Arkansas Best Corporation Third Quarter 2009
-- Revenue of $399.0 million, a per day decrease of 19.5% from prior year quarter of $495.8 million
-- Net loss of $0.23 per diluted share compared to net income of $0.60 per diluted share in the prior year period
ABF Freight System, Inc. Third Quarter 2009
-- Revenue of $369.8 million compared to $476.3 million in third quarter of 2008, a per-day decrease of 22.4%
-- Tonnage per day decrease of 10.1% versus third quarter of 2008
-- Total billed revenue per hundredweight of $23.98 compared to $27.75, decrease of 13.6%, that is mainly attributable to the steep decline in fuel surcharge compared to the third quarter of 2008
-- Operating loss of $14.0 million compared to operating income of $25.2 million in third quarter of 2008
-- Operating ratio of 103.8% compared to 94.7% in third quarter of 2008
"The smaller decline in ABF's third quarter tonnage implies an improving freight environment compared to the first half of the year. However, this year-over-year trend is primarily related to comparisons back to last year's third quarter when business levels fell sharply. Nevertheless, this quarter's tonnage also benefited from modest market share gains from our LTL competitors," said Mr. Davidson. "On a sequential basis, ABF's third quarter tonnage trends were slightly better than normal, seasonal expectations. Though that trend has weakened somewhat since the last full week of September, we continue to add freight previously handled by other carriers. Regardless of business levels, we continue to manage the costs of the ABF network each day in line with the amount of available freight, while striving to maintain the high level of customized service that is important to ABF's customers."

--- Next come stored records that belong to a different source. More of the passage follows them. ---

ML estimates for possibly hypothetical materials.

I41md NbAs(001) on Fm-3m KCl(100) by ML-r2SCAN+rVV10 (remark: this method failed a lab check) => work of separation 0.53 J/m²
orthorhombic TlF(100) covered by hexagonal Ta$_{4}$AlC$_{3}$(0001) by ML-r2SCAN+rVV10 (remark: this method failed a lab check) => work of separation 0.96 J/m²
cubic CaO(100) covered by monoclinic HfTe$_{3}$(001) by ML-r2SCAN+rVV10 (remark: this method failed a lab check) => work of separation 0.38 J/m²
hexagonal Mg(0001) covered by cubic InSb(110) by ML-r2SCAN+rVV10 (remark: this method failed a lab check) => work of separation 0.92 J/m²
Fd-3m MgCu2(110) on Imma Zn2SnO4(101) [spinel (111)] by ML-r2SCAN+rVV10 (remark: this method failed a lab check) => work of separation 2.45 J/m²
hexagonal V$_{2}$AlC(0001) covered by cubic Mg$_{2}$Ge(111) by ML-r2SCAN+rVV10 (remark: this method failed a lab check) => work of separation 2.37 J/m²
α-CdP$_{2}$(100) covered by NiAs-type RhTe(10$\bar{1}$1) by ML-r2SCAN+rVV10 (remark: this method failed a lab check) => work of separation 1.03 J/m²
orthorhombic MgB$_{7}$(010) covered by cubic LiCl(100) by ML-r2SCAN+rVV10 (remark: this method failed a lab check) => work of separation 0.56 J/m²
hexagonal CrSb(0001) covered by orthorhombic Nb$_{5}$B$_{6}$(010) by ML-r2SCAN+rVV10 (remark: this method failed a lab check) => work of separation 3.73 J/m²
cubic GaAs(100) covered by trirutile Bi$_{2}$MgO$_{6}$(110), fit 2 by ML-r2SCAN+rVV10 (remark: this method failed a lab check) => work of separation 2.93 J/m²
Fd-3m ScNi2(111) on P63/mmc MoTe2(0001) by ML-r2SCAN+rVV10 (remark: this method failed a lab check) => work of separation 1.41 J/m²
cubic Li$_{3}$Sb(110) covered by cubic LiCl(100) by ML-r2SCAN+rVV10 (remark: this method failed a lab check) => work of separation 0.32 J/m²
rhombohedral Zr$_{3}$O(10$\bar{1}$1) covered by C15 PrMg$_{2}$(111) by ML-r2SCAN+rVV10 (remark: this method failed a lab check) => work of separation 2.30 J/m²
cubic Si(110) covered by trigonal BaMg$_{2}$As$_{2}$(0001) by ML-r2SCAN+rVV10 (remark: this method failed a lab check) => work of separation 1.16 J/m²
R-3m Ti5Al2C3(0001) on F-43m InP(111)A, fit 3 by ML-r2SCAN+rVV10 (remark: this method failed a lab check) => work of separation 3.37 J/m²
rhombohedral GeTe(11$\bar{2}$0) covered by monoclinic YNbO$_{4}$(22$\bar{1}$) by ML-r2SCAN+rVV10 (remark: this method failed a lab check) => work of separation 0.61 J/m²
stannite Ag$_{2}$ZnSnS$_{4}$(103) covered by cubic GaP(100) by ML-r2SCAN+rVV10 (remark: this method failed a lab check) => work of separation 1.87 J/m²
Fd-3m Lu2Ti2O7(100) on P42/mnm MgSb2O6(001), fit 3 by ML-r2SCAN+rVV10 (remark: this method failed a lab check) => work of separation 1.98 J/m²
tetragonal InGaSb$_{2}$(100) [zincblende (110)] covered by tetragonal Ga$_{2}$AsP(100) [zincblende (110)], fit 2 by ML-r2SCAN+rVV10 (remark: this method failed a lab check) => work of separation 0.72 J/m²
hexagonal MoTe$_{2}$(0001) covered by C-type Lu$_{2}$O$_{3}$(100) by ML-r2SCAN+rVV10 (remark: this method failed a lab check) => work of separation 0.51 J/m²
Fm-3m HfO2(110) on Fm-3m Cs2ZrCl6(111) by ML-r2SCAN+rVV10 (remark: this method failed a lab check) => work of separation 0.44 J/m²
α-W(110) covered by antiperovskite Ti$_{3}$AlC(100) by ML-r2SCAN+rVV10 (remark: this method failed a lab check) => work of separation 4.62 J/m²
tetragonal NbO$_{2}$(100) covered by cubic SrF$_{2}$(110) by ML-r2SCAN+rVV10 (remark: this method failed a lab check) => work of separation 0.74 J/m²
trigonal BaMg$_{2}$Sb$_{2}$(0001) covered by cubic BaO(100) by ML-r2SCAN+rVV10 (remark: this method failed a lab check) => work of separation 1.04 J/m²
Machine-learning estimates for possibly hypothetical materials (not first-principles results).

ML-r²SCAN+rVV10 run on C49 ZrSi2(021)/orthorhombic Sb2S3(100) (remark: this method failed a lab check) finished: work of separation = 0.85 J/m²
ML-r²SCAN+rVV10 run on orthorhombic SrRuO3(100)/cubic Mg3NF3(100) (remark: this method failed a lab check) finished: work of separation = 1.53 J/m²
ML-r²SCAN+rVV10 run on R-3c Ni3C(11-23) on F-43m SiC(110) (remark: this method failed a lab check) finished: work of separation = 3.88 J/m²
ML-r²SCAN+rVV10 run on Im-3m Na(110) on Fdd2 Ba3P4(100) (remark: this method failed a lab check) finished: work of separation = 0.71 J/m²
ML-r²SCAN+rVV10 run on fcc Ag(110)/D022 NbGa3(101) (remark: this method failed a lab check) finished: work of separation = 2.37 J/m²
ML-r²SCAN+rVV10 run on orthorhombic Sb2Se3(101)/cubic TiN(100) (remark: this method failed a lab check) finished: work of separation = 0.72 J/m²
ML-r²SCAN+rVV10 run on trigonal Ta2C(01-11)/zircon-type HfSiO4(110) (remark: this method failed a lab check) finished: work of separation = 1.47 J/m²
ML-r²SCAN+rVV10 run on I-42m Cu2ZnGeSe4(001) on Fm-3m MgS(100) (remark: this method failed a lab check) finished: work of separation = 0.55 J/m²
ML-r²SCAN+rVV10 run on sillenite Bi12GeO20(110)/tetragonal AlGaAs2(001) [zincblende (100)] (remark: this method failed a lab check) finished: work of separation = 0.88 J/m²
ML-r²SCAN+rVV10 run on Fd-3m HfW2(111) on Fd-3m La2Hf2O7(110) (remark: this method failed a lab check) finished: work of separation = 1.64 J/m²
ML-r²SCAN+rVV10 run on Fm-3m AgCl(100) on P63mc GaN(11-20) (remark: this method failed a lab check) finished: work of separation = 1.40 J/m²
ML-r²SCAN+rVV10 run on tetragonal InGaSb2(100) [zincblende (110)]/orthorhombic V3B4(001) (remark: this method failed a lab check) finished: work of separation = 2.59 J/m²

"Industry LTL pricing further weakened during the third quarter. Declining yields, worsened by the recessionary economy, have made it more difficult to cover normal cost increases," said Mr. Davidson. "Despite a more price-sensitive environment, ABF has maintained its traditional emphasis on offering each customer a fair, competitive rate. ABF's history of pricing discipline has contributed to our current financial strength, and Arkansas Best's financial stability allows us to maintain high service levels and manage the company for the long-term benefit of our shareholders, employees and customers."